Aim of the task:
According to the article on GPU utilization in HPC workloads, on which supercomputer were the applications that Şencan analyzed executed?

Source passage:
*** Begin section ***
High-Performance Computing (HPC) systems have become crucial to accelerating scientific discovery and technological innovation. Because of the high demand for these systems, increasing application performance and efficiency on the system can have a significant impact on productivity.
Fifth-year PhD candidate Efe Şencan’s paper, “Analyzing GPU Utilization in HPC Workloads: Insights from Large-Scale Systems,” written in collaboration with CISE Director and Professor Ayşe K. Coşkun (ECE, SE) and co-authors from Lawrence Berkeley National Labs, investigates how these inefficiencies occur.

Graphics Processing Units (GPUs) are the fundamental building blocks powering AI, scientific computing, and large-scale simulations. However, applications using GPUs in HPC systems can have imbalances that result in sub-optimal performance and sub-optimal use of energy and computing resources. The paper, which recently won the Best Paper award at the Practice and Experience in Advanced Research Computing (PEARC) Conference, proposes novel metrics to capture spatial (across GPUs) and temporal (over time) imbalances in applications running on GPU node resource usage.
Results indicate that although temporal balance is typically maintained across jobs, applications often don’t require all of the available GPU memory on a node, pointing to opportunities for more efficient resource requests and improved memory usage in such high-performance computing applications. “Efe’s work provides valuable insights into application efficiency in supercomputers, paving the way for new methods to overcome inefficiencies,” Coşkun said. “As data center energy demand rises at unprecedented levels, improving the efficiency of applications will be essential for meeting the world’s growing compute needs.”
To better understand how GPU workloads use system resources, Şencan analyzed applications executed on Perlmutter, a flagship supercomputer at Lawrence Berkeley National Laboratory with more than 1,500 GPU nodes in addition to CPU nodes. “My research focused on how GPU node resources are actually being used in practice,” Şencan explained. “We developed new metrics to quantify how balanced the use of these resources are in user jobs. For example, some applications request dozens of GPU nodes but only keep a portion of them fully active, leaving the rest underutilized. At scale, these imbalances can have a large impact – decreasing the user’s scientific productivity and depleting their allocation.”
The study also examined temporal balance — how evenly resources are used throughout a job’s runtime. In some cases, applications showed bursts of activity separated by long idle phases, resulting in inefficient use of GPU node resources over time. “That’s why it’s important not only to consider average utilization, but also to capture imbalances over time,” Şencan explained. “By quantifying these patterns, we can identify opportunities to request resources more effectively and improve application performance.”
*** End section ***
Supplied material:
*** Begin section ***
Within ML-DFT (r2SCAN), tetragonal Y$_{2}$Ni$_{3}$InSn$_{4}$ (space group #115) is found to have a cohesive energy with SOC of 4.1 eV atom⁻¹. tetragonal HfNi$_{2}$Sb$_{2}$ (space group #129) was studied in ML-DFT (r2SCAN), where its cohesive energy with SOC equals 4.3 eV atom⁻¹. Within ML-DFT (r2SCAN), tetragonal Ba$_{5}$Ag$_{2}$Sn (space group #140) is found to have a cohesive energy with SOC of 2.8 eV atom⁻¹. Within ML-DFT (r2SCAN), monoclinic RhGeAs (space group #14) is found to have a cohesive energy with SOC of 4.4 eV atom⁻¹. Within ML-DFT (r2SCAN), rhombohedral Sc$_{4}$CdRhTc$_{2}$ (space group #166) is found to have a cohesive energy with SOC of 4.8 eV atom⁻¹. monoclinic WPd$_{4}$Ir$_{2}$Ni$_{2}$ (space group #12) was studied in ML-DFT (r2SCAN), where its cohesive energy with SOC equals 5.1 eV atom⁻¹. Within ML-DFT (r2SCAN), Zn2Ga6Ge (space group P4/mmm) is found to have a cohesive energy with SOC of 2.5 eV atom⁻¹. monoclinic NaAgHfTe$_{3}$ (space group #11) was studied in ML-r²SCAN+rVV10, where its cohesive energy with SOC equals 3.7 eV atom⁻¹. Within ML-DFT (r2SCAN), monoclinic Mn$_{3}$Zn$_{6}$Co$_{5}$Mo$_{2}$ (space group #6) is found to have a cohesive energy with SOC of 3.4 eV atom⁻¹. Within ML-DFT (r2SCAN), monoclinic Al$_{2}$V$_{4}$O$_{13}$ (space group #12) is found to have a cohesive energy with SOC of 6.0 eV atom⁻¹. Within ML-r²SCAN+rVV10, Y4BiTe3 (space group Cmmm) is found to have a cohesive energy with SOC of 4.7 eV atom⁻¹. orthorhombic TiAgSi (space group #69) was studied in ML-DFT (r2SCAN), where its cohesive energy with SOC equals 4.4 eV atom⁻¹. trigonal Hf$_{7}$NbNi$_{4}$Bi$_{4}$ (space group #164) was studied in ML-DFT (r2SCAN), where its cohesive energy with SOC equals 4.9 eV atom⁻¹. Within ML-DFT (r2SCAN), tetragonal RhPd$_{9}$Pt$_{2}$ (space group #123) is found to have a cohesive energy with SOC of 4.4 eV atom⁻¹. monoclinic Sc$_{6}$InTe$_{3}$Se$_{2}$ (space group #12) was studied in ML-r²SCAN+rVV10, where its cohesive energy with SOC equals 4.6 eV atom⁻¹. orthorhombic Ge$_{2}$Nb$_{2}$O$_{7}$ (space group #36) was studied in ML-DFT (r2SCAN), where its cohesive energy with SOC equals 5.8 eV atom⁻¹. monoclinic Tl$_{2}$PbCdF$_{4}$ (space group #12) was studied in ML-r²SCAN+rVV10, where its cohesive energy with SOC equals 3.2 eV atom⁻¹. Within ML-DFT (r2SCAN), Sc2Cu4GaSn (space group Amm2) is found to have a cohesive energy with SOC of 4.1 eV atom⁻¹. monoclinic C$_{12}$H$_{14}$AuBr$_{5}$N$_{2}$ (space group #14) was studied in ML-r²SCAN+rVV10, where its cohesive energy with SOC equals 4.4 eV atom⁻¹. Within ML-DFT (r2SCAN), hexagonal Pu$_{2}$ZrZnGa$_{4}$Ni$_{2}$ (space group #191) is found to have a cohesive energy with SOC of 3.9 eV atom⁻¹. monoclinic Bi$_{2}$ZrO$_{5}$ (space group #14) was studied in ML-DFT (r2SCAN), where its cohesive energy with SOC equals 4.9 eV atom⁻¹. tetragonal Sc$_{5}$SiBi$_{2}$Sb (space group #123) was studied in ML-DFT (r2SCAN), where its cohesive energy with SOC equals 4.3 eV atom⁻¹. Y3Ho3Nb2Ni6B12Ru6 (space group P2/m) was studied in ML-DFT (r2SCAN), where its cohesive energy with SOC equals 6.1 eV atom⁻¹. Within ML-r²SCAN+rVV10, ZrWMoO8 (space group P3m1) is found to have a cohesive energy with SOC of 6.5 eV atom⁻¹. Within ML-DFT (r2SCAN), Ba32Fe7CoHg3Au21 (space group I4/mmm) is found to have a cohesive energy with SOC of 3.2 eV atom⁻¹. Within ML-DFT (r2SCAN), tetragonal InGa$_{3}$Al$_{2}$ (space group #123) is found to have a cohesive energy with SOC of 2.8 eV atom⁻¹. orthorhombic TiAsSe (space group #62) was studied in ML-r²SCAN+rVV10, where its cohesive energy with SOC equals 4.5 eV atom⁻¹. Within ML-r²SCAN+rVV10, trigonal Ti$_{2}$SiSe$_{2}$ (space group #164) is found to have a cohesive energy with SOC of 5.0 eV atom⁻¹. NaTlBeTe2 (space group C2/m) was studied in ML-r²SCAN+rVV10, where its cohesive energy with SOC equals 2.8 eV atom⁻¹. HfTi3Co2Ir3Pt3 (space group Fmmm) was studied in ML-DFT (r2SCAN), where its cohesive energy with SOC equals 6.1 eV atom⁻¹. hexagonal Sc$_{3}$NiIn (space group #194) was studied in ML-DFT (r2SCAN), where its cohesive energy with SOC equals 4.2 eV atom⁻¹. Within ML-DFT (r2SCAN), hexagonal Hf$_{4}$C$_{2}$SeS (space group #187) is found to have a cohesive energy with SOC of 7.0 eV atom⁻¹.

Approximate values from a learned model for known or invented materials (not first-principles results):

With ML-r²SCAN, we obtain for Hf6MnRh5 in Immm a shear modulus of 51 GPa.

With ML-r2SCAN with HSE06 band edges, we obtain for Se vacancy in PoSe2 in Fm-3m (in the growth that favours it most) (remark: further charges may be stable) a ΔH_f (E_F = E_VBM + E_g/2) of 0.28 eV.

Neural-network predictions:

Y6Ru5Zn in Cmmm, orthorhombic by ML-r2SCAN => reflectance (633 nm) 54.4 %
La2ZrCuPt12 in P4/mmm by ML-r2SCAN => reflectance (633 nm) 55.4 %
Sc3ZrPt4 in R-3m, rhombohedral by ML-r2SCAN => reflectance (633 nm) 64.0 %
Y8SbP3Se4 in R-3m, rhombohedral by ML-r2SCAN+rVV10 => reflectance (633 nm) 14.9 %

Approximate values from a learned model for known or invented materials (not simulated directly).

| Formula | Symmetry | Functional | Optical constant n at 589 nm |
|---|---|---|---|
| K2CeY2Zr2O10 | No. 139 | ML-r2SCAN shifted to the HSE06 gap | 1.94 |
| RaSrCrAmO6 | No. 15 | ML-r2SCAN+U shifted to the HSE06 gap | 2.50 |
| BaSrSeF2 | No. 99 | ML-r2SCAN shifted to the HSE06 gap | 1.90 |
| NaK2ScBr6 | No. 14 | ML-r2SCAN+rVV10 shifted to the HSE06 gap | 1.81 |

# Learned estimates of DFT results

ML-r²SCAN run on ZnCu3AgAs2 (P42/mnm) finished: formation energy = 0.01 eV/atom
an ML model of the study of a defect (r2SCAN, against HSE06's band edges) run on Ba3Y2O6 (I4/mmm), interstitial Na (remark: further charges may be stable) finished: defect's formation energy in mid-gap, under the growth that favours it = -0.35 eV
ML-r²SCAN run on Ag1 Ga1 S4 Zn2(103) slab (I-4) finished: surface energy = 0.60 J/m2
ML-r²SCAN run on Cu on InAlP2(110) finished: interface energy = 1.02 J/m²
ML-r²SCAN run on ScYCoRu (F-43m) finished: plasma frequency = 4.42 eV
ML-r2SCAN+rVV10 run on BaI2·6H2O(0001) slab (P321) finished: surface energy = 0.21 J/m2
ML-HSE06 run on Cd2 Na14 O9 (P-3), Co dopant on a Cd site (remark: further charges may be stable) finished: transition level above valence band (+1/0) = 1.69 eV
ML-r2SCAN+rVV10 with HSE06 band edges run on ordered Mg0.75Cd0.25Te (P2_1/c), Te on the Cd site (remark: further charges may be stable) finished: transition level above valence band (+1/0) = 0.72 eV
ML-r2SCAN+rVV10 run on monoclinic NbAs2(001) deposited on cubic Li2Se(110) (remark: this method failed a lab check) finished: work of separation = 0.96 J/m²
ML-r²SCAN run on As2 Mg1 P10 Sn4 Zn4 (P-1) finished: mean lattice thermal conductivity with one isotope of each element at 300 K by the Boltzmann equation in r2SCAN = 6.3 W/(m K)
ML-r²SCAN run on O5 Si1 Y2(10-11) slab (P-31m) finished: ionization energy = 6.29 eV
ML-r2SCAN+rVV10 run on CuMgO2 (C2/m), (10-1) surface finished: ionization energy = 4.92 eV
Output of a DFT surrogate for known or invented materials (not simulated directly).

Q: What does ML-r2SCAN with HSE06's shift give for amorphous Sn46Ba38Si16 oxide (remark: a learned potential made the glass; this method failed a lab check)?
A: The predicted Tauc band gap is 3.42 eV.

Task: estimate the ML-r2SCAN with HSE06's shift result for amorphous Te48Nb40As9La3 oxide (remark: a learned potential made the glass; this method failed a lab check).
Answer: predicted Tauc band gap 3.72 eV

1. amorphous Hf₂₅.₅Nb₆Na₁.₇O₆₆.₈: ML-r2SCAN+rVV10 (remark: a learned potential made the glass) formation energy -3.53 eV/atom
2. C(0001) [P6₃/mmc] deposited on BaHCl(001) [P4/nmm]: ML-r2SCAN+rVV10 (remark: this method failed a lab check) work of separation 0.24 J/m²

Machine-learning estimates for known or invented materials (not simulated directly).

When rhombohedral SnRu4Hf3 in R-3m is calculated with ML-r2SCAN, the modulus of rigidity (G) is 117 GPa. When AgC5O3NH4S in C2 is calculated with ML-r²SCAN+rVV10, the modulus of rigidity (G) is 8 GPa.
*** End section ***
Result of this exercise:
Perlmutter, a flagship supercomputer at Lawrence Berkeley National Laboratory.